◆ TASK BRIEF ◆
Write the listing out again in full. Every character must match.

◆ THE INPUT ◆
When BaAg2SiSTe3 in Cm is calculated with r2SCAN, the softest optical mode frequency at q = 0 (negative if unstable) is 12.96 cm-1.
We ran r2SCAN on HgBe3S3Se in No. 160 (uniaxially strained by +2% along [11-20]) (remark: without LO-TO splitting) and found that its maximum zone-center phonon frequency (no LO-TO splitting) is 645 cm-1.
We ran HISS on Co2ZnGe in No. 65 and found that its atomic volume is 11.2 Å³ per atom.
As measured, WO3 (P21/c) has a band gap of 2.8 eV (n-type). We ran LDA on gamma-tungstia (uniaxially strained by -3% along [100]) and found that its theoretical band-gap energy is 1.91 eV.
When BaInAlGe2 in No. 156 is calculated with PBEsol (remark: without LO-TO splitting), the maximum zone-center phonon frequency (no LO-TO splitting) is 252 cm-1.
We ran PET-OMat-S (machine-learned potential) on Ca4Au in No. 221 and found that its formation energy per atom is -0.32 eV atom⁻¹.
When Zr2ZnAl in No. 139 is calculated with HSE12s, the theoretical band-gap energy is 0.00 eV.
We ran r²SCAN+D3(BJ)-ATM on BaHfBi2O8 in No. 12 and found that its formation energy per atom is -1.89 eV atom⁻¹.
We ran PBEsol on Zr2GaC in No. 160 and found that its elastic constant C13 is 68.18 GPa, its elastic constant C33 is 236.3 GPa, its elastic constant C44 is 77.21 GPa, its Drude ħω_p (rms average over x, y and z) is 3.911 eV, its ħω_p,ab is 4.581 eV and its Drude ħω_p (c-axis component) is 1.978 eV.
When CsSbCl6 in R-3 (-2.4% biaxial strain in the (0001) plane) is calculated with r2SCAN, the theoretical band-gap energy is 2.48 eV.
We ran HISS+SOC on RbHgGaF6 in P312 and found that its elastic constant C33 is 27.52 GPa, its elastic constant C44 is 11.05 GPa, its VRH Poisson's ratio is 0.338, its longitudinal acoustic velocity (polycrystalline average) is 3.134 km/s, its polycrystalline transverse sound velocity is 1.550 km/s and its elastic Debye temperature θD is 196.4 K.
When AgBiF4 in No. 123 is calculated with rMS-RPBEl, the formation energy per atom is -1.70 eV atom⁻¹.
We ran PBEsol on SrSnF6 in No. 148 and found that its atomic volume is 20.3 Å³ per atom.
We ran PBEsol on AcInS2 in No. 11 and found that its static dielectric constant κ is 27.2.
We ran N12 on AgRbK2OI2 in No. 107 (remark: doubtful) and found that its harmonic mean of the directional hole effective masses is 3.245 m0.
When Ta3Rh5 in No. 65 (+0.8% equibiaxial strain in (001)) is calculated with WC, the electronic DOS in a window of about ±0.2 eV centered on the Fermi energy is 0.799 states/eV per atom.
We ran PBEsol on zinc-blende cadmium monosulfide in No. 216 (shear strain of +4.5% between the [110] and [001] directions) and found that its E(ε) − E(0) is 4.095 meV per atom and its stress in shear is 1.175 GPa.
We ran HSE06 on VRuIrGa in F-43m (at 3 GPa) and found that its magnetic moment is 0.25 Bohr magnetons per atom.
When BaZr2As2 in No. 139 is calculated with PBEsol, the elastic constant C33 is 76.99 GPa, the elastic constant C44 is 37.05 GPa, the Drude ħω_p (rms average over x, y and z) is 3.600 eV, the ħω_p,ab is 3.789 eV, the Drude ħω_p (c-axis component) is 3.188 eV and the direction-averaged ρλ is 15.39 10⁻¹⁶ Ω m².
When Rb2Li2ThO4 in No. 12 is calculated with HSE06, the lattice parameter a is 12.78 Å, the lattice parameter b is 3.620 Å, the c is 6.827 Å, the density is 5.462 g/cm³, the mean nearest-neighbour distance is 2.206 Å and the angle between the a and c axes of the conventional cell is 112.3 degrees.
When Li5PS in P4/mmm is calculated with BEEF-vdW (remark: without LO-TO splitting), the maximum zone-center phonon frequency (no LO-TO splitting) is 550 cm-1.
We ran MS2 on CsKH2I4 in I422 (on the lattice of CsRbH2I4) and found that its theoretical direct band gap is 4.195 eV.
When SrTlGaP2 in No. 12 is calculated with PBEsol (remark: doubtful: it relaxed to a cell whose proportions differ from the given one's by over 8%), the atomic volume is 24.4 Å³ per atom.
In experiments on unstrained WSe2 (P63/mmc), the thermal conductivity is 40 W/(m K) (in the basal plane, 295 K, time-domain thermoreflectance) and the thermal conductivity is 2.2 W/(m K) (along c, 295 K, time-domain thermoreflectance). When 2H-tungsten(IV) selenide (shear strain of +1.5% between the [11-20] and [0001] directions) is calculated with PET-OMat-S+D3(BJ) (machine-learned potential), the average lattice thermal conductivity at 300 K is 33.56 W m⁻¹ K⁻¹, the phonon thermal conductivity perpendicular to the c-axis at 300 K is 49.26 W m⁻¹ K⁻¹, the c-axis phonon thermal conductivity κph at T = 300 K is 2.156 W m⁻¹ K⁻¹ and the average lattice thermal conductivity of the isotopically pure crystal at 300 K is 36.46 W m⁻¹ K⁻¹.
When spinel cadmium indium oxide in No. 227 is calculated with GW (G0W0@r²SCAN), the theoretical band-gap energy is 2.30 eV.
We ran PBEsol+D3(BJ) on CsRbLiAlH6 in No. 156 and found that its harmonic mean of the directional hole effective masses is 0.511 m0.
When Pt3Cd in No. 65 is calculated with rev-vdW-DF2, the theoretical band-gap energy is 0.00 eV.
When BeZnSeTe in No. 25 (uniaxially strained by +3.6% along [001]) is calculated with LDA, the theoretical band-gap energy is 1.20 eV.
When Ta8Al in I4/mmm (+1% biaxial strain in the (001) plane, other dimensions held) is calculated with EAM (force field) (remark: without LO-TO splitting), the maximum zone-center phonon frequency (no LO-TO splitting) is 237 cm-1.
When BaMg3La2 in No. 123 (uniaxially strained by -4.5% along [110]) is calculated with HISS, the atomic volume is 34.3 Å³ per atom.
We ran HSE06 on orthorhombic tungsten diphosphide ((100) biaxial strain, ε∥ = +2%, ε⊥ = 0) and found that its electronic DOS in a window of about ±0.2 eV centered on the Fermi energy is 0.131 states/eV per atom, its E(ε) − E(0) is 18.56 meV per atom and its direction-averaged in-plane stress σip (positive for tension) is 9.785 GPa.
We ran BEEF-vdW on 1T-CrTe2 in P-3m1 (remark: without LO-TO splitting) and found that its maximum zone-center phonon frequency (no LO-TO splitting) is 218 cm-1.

◆ SOLUTION FOR THIS TASK ◆
When BaAg2SiSTe3 in Cm is calculated with r2SCAN, the softest optical mode frequency at q = 0 (negative if unstable) is 12.96 cm-1.
We ran r2SCAN on HgBe3S3Se in No. 160 (uniaxially strained by +2% along [11-20]) (remark: without LO-TO splitting) and found that its maximum zone-center phonon frequency (no LO-TO splitting) is 645 cm-1.
We ran HISS on Co2ZnGe in No. 65 and found that its atomic volume is 11.2 Å³ per atom.
As measured, WO3 (P21/c) has a band gap of 2.8 eV (n-type). We ran LDA on gamma-tungstia (uniaxially strained by -3% along [100]) and found that its theoretical band-gap energy is 1.91 eV.
When BaInAlGe2 in No. 156 is calculated with PBEsol (remark: without LO-TO splitting), the maximum zone-center phonon frequency (no LO-TO splitting) is 252 cm-1.
We ran PET-OMat-S (machine-learned potential) on Ca4Au in No. 221 and found that its formation energy per atom is -0.32 eV atom⁻¹.
When Zr2ZnAl in No. 139 is calculated with HSE12s, the theoretical band-gap energy is 0.00 eV.
We ran r²SCAN+D3(BJ)-ATM on BaHfBi2O8 in No. 12 and found that its formation energy per atom is -1.89 eV atom⁻¹.
We ran PBEsol on Zr2GaC in No. 160 and found that its elastic constant C13 is 68.18 GPa, its elastic constant C33 is 236.3 GPa, its elastic constant C44 is 77.21 GPa, its Drude ħω_p (rms average over x, y and z) is 3.911 eV, its ħω_p,ab is 4.581 eV and its Drude ħω_p (c-axis component) is 1.978 eV.
When CsSbCl6 in R-3 (-2.4% biaxial strain in the (0001) plane) is calculated with r2SCAN, the theoretical band-gap energy is 2.48 eV.
We ran HISS+SOC on RbHgGaF6 in P312 and found that its elastic constant C33 is 27.52 GPa, its elastic constant C44 is 11.05 GPa, its VRH Poisson's ratio is 0.338, its longitudinal acoustic velocity (polycrystalline average) is 3.134 km/s, its polycrystalline transverse sound velocity is 1.550 km/s and its elastic Debye temperature θD is 196.4 K.
When AgBiF4 in No. 123 is calculated with rMS-RPBEl, the formation energy per atom is -1.70 eV atom⁻¹.
We ran PBEsol on SrSnF6 in No. 148 and found that its atomic volume is 20.3 Å³ per atom.
We ran PBEsol on AcInS2 in No. 11 and found that its static dielectric constant κ is 27.2.
We ran N12 on AgRbK2OI2 in No. 107 (remark: doubtful) and found that its harmonic mean of the directional hole effective masses is 3.245 m0.
When Ta3Rh5 in No. 65 (+0.8% equibiaxial strain in (001)) is calculated with WC, the electronic DOS in a window of about ±0.2 eV centered on the Fermi energy is 0.799 states/eV per atom.
We ran PBEsol on zinc-blende cadmium monosulfide in No. 216 (shear strain of +4.5% between the [110] and [001] directions) and found that its E(ε) − E(0) is 4.095 meV per atom and its stress in shear is 1.175 GPa.
We ran HSE06 on VRuIrGa in F-43m (at 3 GPa) and found that its magnetic moment is 0.25 Bohr magnetons per atom.
When BaZr2As2 in No. 139 is calculated with PBEsol, the elastic constant C33 is 76.99 GPa, the elastic constant C44 is 37.05 GPa, the Drude ħω_p (rms average over x, y and z) is 3.600 eV, the ħω_p,ab is 3.789 eV, the Drude ħω_p (c-axis component) is 3.188 eV and the direction-averaged ρλ is 15.39 10⁻¹⁶ Ω m².
When Rb2Li2ThO4 in No. 12 is calculated with HSE06, the lattice parameter a is 12.78 Å, the lattice parameter b is 3.620 Å, the c is 6.827 Å, the density is 5.462 g/cm³, the mean nearest-neighbour distance is 2.206 Å and the angle between the a and c axes of the conventional cell is 112.3 degrees.
When Li5PS in P4/mmm is calculated with BEEF-vdW (remark: without LO-TO splitting), the maximum zone-center phonon frequency (no LO-TO splitting) is 550 cm-1.
We ran MS2 on CsKH2I4 in I422 (on the lattice of CsRbH2I4) and found that its theoretical direct band gap is 4.195 eV.
When SrTlGaP2 in No. 12 is calculated with PBEsol (remark: doubtful: it relaxed to a cell whose proportions differ from the given one's by over 8%), the atomic volume is 24.4 Å³ per atom.
In experiments on unstrained WSe2 (P63/mmc), the thermal conductivity is 40 W/(m K) (in the basal plane, 295 K, time-domain thermoreflectance) and the thermal conductivity is 2.2 W/(m K) (along c, 295 K, time-domain thermoreflectance). When 2H-tungsten(IV) selenide (shear strain of +1.5% between the [11-20] and [0001] directions) is calculated with PET-OMat-S+D3(BJ) (machine-learned potential), the average lattice thermal conductivity at 300 K is 33.56 W m⁻¹ K⁻¹, the phonon thermal conductivity perpendicular to the c-axis at 300 K is 49.26 W m⁻¹ K⁻¹, the c-axis phonon thermal conductivity κph at T = 300 K is 2.156 W m⁻¹ K⁻¹ and the average lattice thermal conductivity of the isotopically pure crystal at 300 K is 36.46 W m⁻¹ K⁻¹.
When spinel cadmium indium oxide in No. 227 is calculated with GW (G0W0@r²SCAN), the theoretical band-gap energy is 2.30 eV.
We ran PBEsol+D3(BJ) on CsRbLiAlH6 in No. 156 and found that its harmonic mean of the directional hole effective masses is 0.511 m0.
When Pt3Cd in No. 65 is calculated with rev-vdW-DF2, the theoretical band-gap energy is 0.00 eV.
When BeZnSeTe in No. 25 (uniaxially strained by +3.6% along [001]) is calculated with LDA, the theoretical band-gap energy is 1.20 eV.
When Ta8Al in I4/mmm (+1% biaxial strain in the (001) plane, other dimensions held) is calculated with EAM (force field) (remark: without LO-TO splitting), the maximum zone-center phonon frequency (no LO-TO splitting) is 237 cm-1.
When BaMg3La2 in No. 123 (uniaxially strained by -4.5% along [110]) is calculated with HISS, the atomic volume is 34.3 Å³ per atom.
We ran HSE06 on orthorhombic tungsten diphosphide ((100) biaxial strain, ε∥ = +2%, ε⊥ = 0) and found that its electronic DOS in a window of about ±0.2 eV centered on the Fermi energy is 0.131 states/eV per atom, its E(ε) − E(0) is 18.56 meV per atom and its direction-averaged in-plane stress σip (positive for tension) is 9.785 GPa.
We ran BEEF-vdW on 1T-CrTe2 in P-3m1 (remark: without LO-TO splitting) and found that its maximum zone-center phonon frequency (no LO-TO splitting) is 218 cm-1.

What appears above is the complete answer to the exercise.